Times Won’t Scare Readers With Needle

My wife and I immensely enjoyed election night in 2016, which we spent at the main Republican hotel event. More than anything else, my wife enjoyed periodically checking in on the needle at the top of the New York Times’ front page. The needle tracked the probability of Hillary Clinton winning the election. At the beginning of the evening, it stood at something like 97% (going from memory here).

But as the evening went on, the needle slowly traversed the dial and wound up on the other side, graphically illustrating Hillary’s demise. My wife highly enjoyed the trip, taking occasional screen shots.

Apparently a lot of Democrats were traumatized by the needle last time, so the Times has announced it will be demoted. Steve Green has the story at InstaPundit:

The NYT is working to avoid triggering panic attacks among people who felt the election needle duped them into believing former Secretary of State Hillary Clinton would easily win. The needle supposedly created confusion between real-life election data and flawed predictive polling.

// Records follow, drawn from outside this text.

Simulation summary

- F10 Tl1 Y3 (Fm-3m): r²SCANh volume 13.9 Å³/atom
- Be3 N5 Re1 Zn1 (Cc): GW (G0W0@r²SCAN) computed band gap 2.28 eV
- ordered MgBr1.5Cl0.5 (R-3m), ISPIN = 1: r²SCAN+rVV10 density 3.53 g/cm³, cohesive energy 3.39 eV/atom
- I6 In1 Nb1 (R-3): r²SCAN+rVV10 largest atomic moment 1.21 μB, magnetisation 0.00 T, lead of parallel spins over the best other order -44 meV per magnetic atom
- barium ferrate(VI) (BaFeO4) (Pnma): r²SCANh computed least direct gap 2.90 eV, density 4.71 g/cm³
- Cs2TeF6 (P31c): HSE06 net moment 0.00 μB/atom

“Until we get a sufficient sampling of early results to make that model meaningful, we won’t even surface the needle,” Managing Editor Joe Kahn told Vanity Fair’s Joe Pompeo Monday. There will now be two needles – one for the House and one for the Senate – and neither will be placed high up on the front page, he said.

“People have expressed a concern that even though our real-time election model is extremely valuable, that despite that, we should still be very cautious about featuring the needle prominently in our coverage on Election Night—not because we’re not confident in it, but because certain readers may have a nervous reaction to the re-introduction of the needle,” he added.

If Democrats see the needle, it may induce post-traumatic stress syndrome. Is this another indication that liberals just aren’t strong enough to thrive in the modern world?